(DOCUMENT EXTRACT)

There are programmatic techniques to accumulate unique values , too. I
think they may be a bit faster than filtering, but I don't know if they'll be
substantially faster. Won't know until we try. Gotta go for now. Very
sorry for the delay.

---
Jay






- Show quoted text -

Ok, when the mind starts thinking I usually get myself in trouble in
the coding. How about a combination of http://www.rondebruin.nl/copy5.htm#all
to either create all the sheets ( wow, fast ) or using it to somehow
pull a selection to another sheet, process it, then return the results
on a final sheet removing them off the data sheets as I go? Or stick
to what we got?
 
S

sali

The objective is to find the overlap in time for the same person.
Ex:
I worked 12:00 PM - 1:00PM on 4/1
I worked 12:30 PM - 1:00PM on 4/1

maybe to further clarify code using function "overlap" which returns number
of minutes overlaped between two records. it is general overlap function,
calculating whatever toyou check, just keep i mind that segments must be
oriented, first start, then end point
calculate number of minutes using datediff() function, referencing some
"zero" date
--------------
Sub aaa()
m1 = DateDiff("n", reference_date, my_date1)
...
End Sub

Function overlap(p1s As Long, p1e As Long, p2s As Long, p2e As Long) As Long
If p1s < p2s Then
overlap = p1e - p2s
Else
overlap = p2e - p1s
End If
If overlap < 0 Then overlap = 0
End Function
-------------
 
S

Spy128Bit

Ok, when the mind starts thinking I usually get myself in trouble in
the coding. How about a combination ofhttp://www.rondebruin.nl/copy5.htm#all
to either create all the sheets ( wow, fast ) or using it to somehow
pull a selection to another sheet, process it, then return the results
on a final sheet removing them off the data sheets as I go? Or stick
to what we got?- Hide quoted text -

- Show quoted text -

Ok, will be posting the updated macro shortly. Doing a final couple
of tests with it but it now does the above sequence. It takes the
data sheet and separates it into individual sheets, processes the
sheets ( 4 minutes! ), combined it back into a master sheet, and
deleted the no longer necessary sheets.

(End DOCUMENT EXTRACT)

--- WHAT TO DO ---
[1] According to the forum thread about overlapping times, what is the objective?
[2] Which parameters does the function "overlap" take in its declaration in the forum thread about overlapping times? List the name of every one.

(PROVIDED DATA)

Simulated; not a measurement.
{"formula": "Cs2LiMnBr6", "space_group": "P-3m1", "property": "orbital make-up of the electronic states", "method": {"name": "r²SCAN+U+rVV10 (U = 1.7 eV on Mn), with Löwdin's projections of the states", "program": "our DFT code", "known_error": "In our tests on eleven compounds of Cr to Ni, VASP's U, which acts on other orbitals than our DFT code's, gave the d states 1 to 9 points more of the valence edge, in one made the lowest empty state another band's, and moved the d states' centre up by up to 0.4 eV and the anion's p down by up to 0.6 in the five where those were compared, while another choice of orbitals often changes a share by 10 to 60% of itself."}, "notes": ["Our DFT code projects the states on free atoms' orbitals, made orthogonal by Löwdin's method, and our own script averages over energy, so counts and shares are approximate.", "A shell's centre is the mean energy of the middle 80% of its filled states, over all its element's atoms, and its marks are the means around their 10% and 90% points. Its count includes its share of the bonds, so a formally empty shell has one too.", "Energies are from the Fermi level, and states are counted down to −12 eV, or −17 for Cs 5p and Br 4p. A shell may have gaps between its marks, so its centre is a mean and needn't be a level. Weight in a distant band can pull a mark far out, and the centre too.", "The U lowers the filled states of the shell that it acts on and raises the empty ones, so these figures depend on its size.", "Densities of states are of both spins, and are converged to about 5%, except beside narrow peaks and in dips. Those at the Fermi level are averaged over about 0.1 eV, so beside a steep edge they take in its tail.", "The empty d shell of Cs isn't projected on, though those of Ca, Sr and Ba are. So the other atoms' figures take in part of that weight, and can read up to about a fifth higher than they would beside one of those three.", "The rest of the states lies in shells that aren't named, such as most elements' outer s, or in no orbital, as between the atoms. Most metals' empty p shells aren't projected on, so their neighbours' counts and shares take in part of that weight.", "These states are calculated without spin–orbit coupling, which would split Br 4p and Cs 5p.", "The remaining notes are on the crystal's structure and ground state.", "r²SCAN+U+rVV10 can choose the wrong magnetic order, or give one to a crystal that really has none."], "caution": "The crystal's structure or ground state is in some doubt; see the notes after the results.", "structure": {"cell": {"a": 7.432, "c": 6.393}, "sites": [["Cs", "2d", "1/3", "2/3", 0.251], ["Li", "1a", 0, 0, 0], ["Mn", "1b", 0, 0, 0.5], ["Br", "6i", 0.1633, 0.8367, 0.7365]], "relaxed_in": "r²SCAN+U+rVV10 (U = 1.7 eV on Mn)", "starting_structure": "a calculated one, made by putting other elements into a structure from the Materials Project or the Crystallography Open Database and relaxing it with the learned potential PET-OMat"}, "values": {"filled_shells": {"Cs 5p": {"electrons_per_atom": 6.0, "centre_eV": -7.04, "lower_mark_eV": -7.1, "upper_mark_eV": -6.9}, "Mn 3d": {"electrons_per_atom": 5.2, "centre_eV": -3.93, "lower_mark_eV": -4.4, "upper_mark_eV": -1.7}, "Br 4p": {"electrons_per_atom": 5.6, "centre_eV": -1.86, "lower_mark_eV": -3.5, "upper_mark_eV": -0.8}}, "states_at_the_fermi_level_per_eV_per_atom": 0.26, "mean_states_per_eV_per_atom_in_ranges_from_the_fermi_level": {"−1.5 to 0 eV": 0.96, "−0.3 to 0 eV": 0.26, "0 to 0.3 eV": 0.33, "0 to 1.5 eV": 0.066}, "shares_at_the_fermi_level_percent": {"Br 4p": 77, "Mn 3d": 21, "the rest": 2}, "states_at_the_fermi_level_per_eV_per_atom_of_its_element": {"Mn 3d": 0.55, "Br 4p": 0.33}}, "ground_state": {"method": "r²SCAN+U+rVV10", "program": "our DFT code", "energy_above_hull_meV_per_atom": 8, "magnetic_order": "ferromagnetic", "kind_of_order_is_decided_in_this_method": false}, "notes_on_the_results": {"notes": ["Within 1.5 eV of the Fermi level the density of states, per eV and atom and averaged over about 0.1 eV, is highest (1.99) at −0.90 eV. It stays above half of that from −1.78 to −0.68 eV, which reaches beyond those 1.5 eV. Within 1.5 eV of the Fermi level it is lowest (0.000) at the upper end of that range.", "The remaining notes are on the crystal's structure and ground state.", "The magnetic order is undecided, since the lowest states are too close to rank with confidence.", "The Mn ions lie on a symmetry axis and, by a rough count from the net moment, may have their d level partly filled. Uniform strains that split it led to no clearly lower state, but no run started from a Jahn–Teller distortion that alternates from ion to ion. So r²SCAN+U+rVV10 could have missed a gap that needs such a distortion, or an order of the orbitals or charges.", "The electrons with a U may settle in several states, and this is the lowest that a search found in this cell.", "The crystal comes out as a metal with its U, which suits insulators: a U favours moments, and an order of charges or orbitals that would open a gap can be missed."]}, "run_times": {"this_property": ["Our DFT code, r²SCAN+U+rVV10 single point with density of states (10 atoms, 6×6×6 k-mesh, 1,100-point k-mesh for the density of states, spin-polarised): 24 s on 16 vCPUs (AMD EPYC)."]}}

(End PROVIDED DATA)

--- PER-TASK ANSWERS ---
[1] To find the overlap in time for the same person.

[2] p1s, p1e, p2s, p2e